_Requirement:_
In the forum thread on truncating a decimal value in C++, which work by David Goldberg does Answer 2 call a good reference for why this happens?
[Text passage — start]
Truncate a decimal value in C++

Question

What\'s the easiest way to truncate a C++ float variable that has a value of 0.6000002 to a value of 0.6000 and store it back in the variable?

Answer 1

Similar to other answers, BUT you must not forget that round, floor and trunc are different by definition. See the definition and output example of the following:

http://www.cplusplus.com/reference/cmath/trunc/

In this case we need to trucate with a precision of 4 decimals and get rid of non-significant decimals:

trunc(valueToTrunc*10000)/10000

or

value = (double)((int)(valueToTrunc*10000))/(double)10000

Answer 2

A good reference for why this happens can be found in What Every Computer Scientist Should Know About Floating Point Arithmetic by David Goldberg.

Answer 3

Here is a function using the advice in other answers and an example of its use:

#include <iostream>
#include <cmath>

static void Truncate(double& d, unsigned int numberOfDecimalsToKeep);

int main(int, char*[])
{

  double a = 1.23456789;
  unsigned int numDigits = 3;

  std::cout << a << std::endl;

  Truncate(a,3);

  std::cout << a << std::endl;

  return 0;
}

void Truncate(double& d, unsigned int numberOfDecimalsToKeep)
{
    d = roundf(d * powf(10, numberOfDecimalsToKeep)) / powf(10, numberOfDecimalsToKeep);
}

Answer 4

you can use this:

int n = 1.12378;
cout << fixed << setprecision(4) << n;

the output will be: 1.1238

not: 1.1237

it just sea the last decimal number not all: 12.123447 ==> 12.1234

be careful about that...
[Text passage — finish]
[Supplied data — start]
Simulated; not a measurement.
{"formula": "Rb3Li2CuF9", "space_group": "P-3m1", "property": "magnetic ground state among collinear orders", "method": {"name": "r²SCAN", "program": "dft", "known_error": "On oxides and halides that come out as metals without a U in our tests, it told rightly whether a magnet has a net moment or is an antiferromagnet in 25 of 44, and gave moments to 32 of 38 that have no magnetic order. Its competing phases and elements may have used any of our builds. Put on one zero, their energies agreed within 0.13 meV per atom in nine of ten, but about one magnetic run in fifty ended in another state."}, "notes": ["The moments are spins alone, and a site's is that within a sphere whose radius is about 0.4 of its atom's shortest bond.", "A label such as F1 counts that element's sites, in the structure's order.", "The polarisation is averaged over about 0.1 eV.", "Without a U, r²SCAN can turn an insulating oxide or halide with moments into a metal.", "r²SCAN can give a metal moments that are too large, or that the real one lacks, and can choose the wrong order."], "caution": "Some of these results are doubtful; see the notes after them.", "values": {"magnetic_order": "ferromagnetic", "kind_of_order_is_decided_in_this_method": true, "net_moment_μB_per_formula_unit": 1.0, "magnetisation_T": 0.055, "site_moments_μB": {"Cu": 0.8, "F1": -0.08, "F2": 0.07}, "spin_polarisation_at_fermi_level_percent": 100, "whole_band_gap_of_the_insulating_spin_eV": 1.52, "list_of_orders": [{"order": "parallel spins", "energy_meV_per_magnetic_atom": 0}, {"order": "spins opposed in 1/3 of the Cu–Cu pairs at 5.83 Å and none at 7.24 Å", "energy_meV_per_magnetic_atom": 13.0}, {"order": "spins opposed in none of the Cu–Cu pairs at 5.83 Å and all at 7.24 Å", "energy_meV_per_magnetic_atom": 15.3}, {"order": "spins opposed in 2/3 of the Cu–Cu pairs at 5.83 Å and all at 7.24 Å", "energy_meV_per_magnetic_atom": 26}]}, "structure": {"cell": {"a": 5.834, "c": 7.239}, "sites": [["Rb", "1a", 0, 0, 0], ["Rb", "2d", "1/3", "2/3", 0.3271], ["Li", "2d", "1/3", "2/3", 0.8934], ["Cu", "1b", 0, 0, 0.5], ["F", "3e", 0.5, 0, 0], ["F", "6i", 0.1496, 0.8504, 0.647]], "relaxed_in": "r²SCAN", "starting_structure": "a calculated one from the Alexandria database"}, "ground_state": {"method": "r²SCAN", "program": "dft", "energy_above_hull_meV_per_atom": 27}, "notes_on_the_results": {"notes": ["By their coarse meshes of k-points, the list's energies can be several meV off.", "This is the lowest state found from eight collinear starts. The list's distances and energies, per Cu, are from rougher runs with fewer k-points, on the structure relaxed from parallel spins. With the two compared states relaxed and with the full k-points, the best other state (spins opposed in none of the pairs at 5.83 Å and all at 7.24 Å) lies 13.0 meV per Cu higher. The list leaves out further states, from +29 up.", "The Cu ions lie on a symmetry axis and, by a rough count from the net moment, may have their d level partly filled. Uniform strains that split it led to no clearly lower state, but no run started from a Jahn–Teller distortion that alternates from ion to ion. So r²SCAN could have missed a gap that needs such a distortion, or an order of the orbitals or charges.", "The ground state's Fermi level lies about 0.1 eV below a gap of about 1.2 eV, with 1 hole between them for every 15 atoms. It is a half-metal, with its gap in the minority spin."]}}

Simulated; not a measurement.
{"formula": "Hg4As2O7", "space_group": "Pnma", "property": "effective masses", "method": {"name": "r²SCAN without spin–orbit coupling or phonons, as the bare bands' conductivity masses, averaged over each edge's carriers at 300 K", "program": "The DFT code and BoltzTraP2 26.3.1", "known_error": "In our tests against HSE06 with spin–orbit coupling, r²SCAN's mean masses were 8% off for the electrons of 12 semiconductors and 13% off for the holes of nine, which were mostly too light."}, "notes": ["A carrier's mass is the harmonic mean over directions.", "The distance to the next band is the least at one k-point, among the states within 0.1 eV of the edge.", "The remaining notes are on the crystal's structure and ground state.", "The gap in r²SCAN is typically 20 to 30% too narrow, by our tests."], "values": {"electron_mass_mₑ": 0.31, "electron_masses_by_direction_mₑ": {"along b": 0.2, "along a": 0.41, "along c": 0.42}, "electron_density_of_states_mass_mₑ": 0.32, "effective_density_of_conduction_states_at_300_K_per_cm3": 4.5e+18, "conduction_bottom_at": "Γ", "distance_to_the_next_conduction_band_eV": 0.3, "hole_mass_mₑ": 0.86, "hole_masses_by_direction_mₑ": {"along b": 0.51, "along c": 0.79, "along a": 3.7}, "hole_density_of_states_mass_mₑ": 1.1, "effective_density_of_valence_states_at_300_K_per_cm3": 2.7e+19, "valence_top_at": "Γ", "distance_to_the_next_valence_band_eV": 0.03}, "structure": {"cell": {"a": 9.998, "b": 12.291, "c": 7.348}, "sites": [["Hg", "8d", 0.0087, 0.0969, 0.0593], ["Hg", "8d", 0.106, 0.0482, 0.5534], ["As", "4c", 0.241, 0.25, 0.7763], ["As", "4c", 0.3057, 0.25, 0.1833], ["O", "4c", 0.0874, 0.25, 0.8655], ["O", "4c", 0.3607, 0.25, 0.9503], ["O", "4c", 0.4583, 0.25, 0.287], ["O", "8d", 0.2262, 0.6361, 0.1558], ["O", "8d", 0.2303, 0.1311, 0.217]], "relaxed_in": "r²SCAN", "starting_structure": "a measured one from the Crystallography Open Database"}, "ground_state": {"method": "r²SCAN", "program": "dft", "energy_above_hull_meV_per_atom": 9, "magnetic_order": "none"}, "run_times": {"this_property": ["r²SCAN single point with band energies, 6 runs (52 atoms, 12 k-points): from 23 s (bands at 20 k-points) to 3.7 min (bands at 320 k-points) on 16 vCPUs, summing to 12 min.", "BoltzTraP2, band interpolation and Boltzmann transport (52 atoms, 6 bands, 375 irreducible k-points): 5 s on 4 vCPUs (AMD EPYC).", "Together these used 3.2 vCPU-hours."]}}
[Supplied data — finish]
_Answer to the problem:_
What Every Computer Scientist Should Know About Floating Point Arithmetic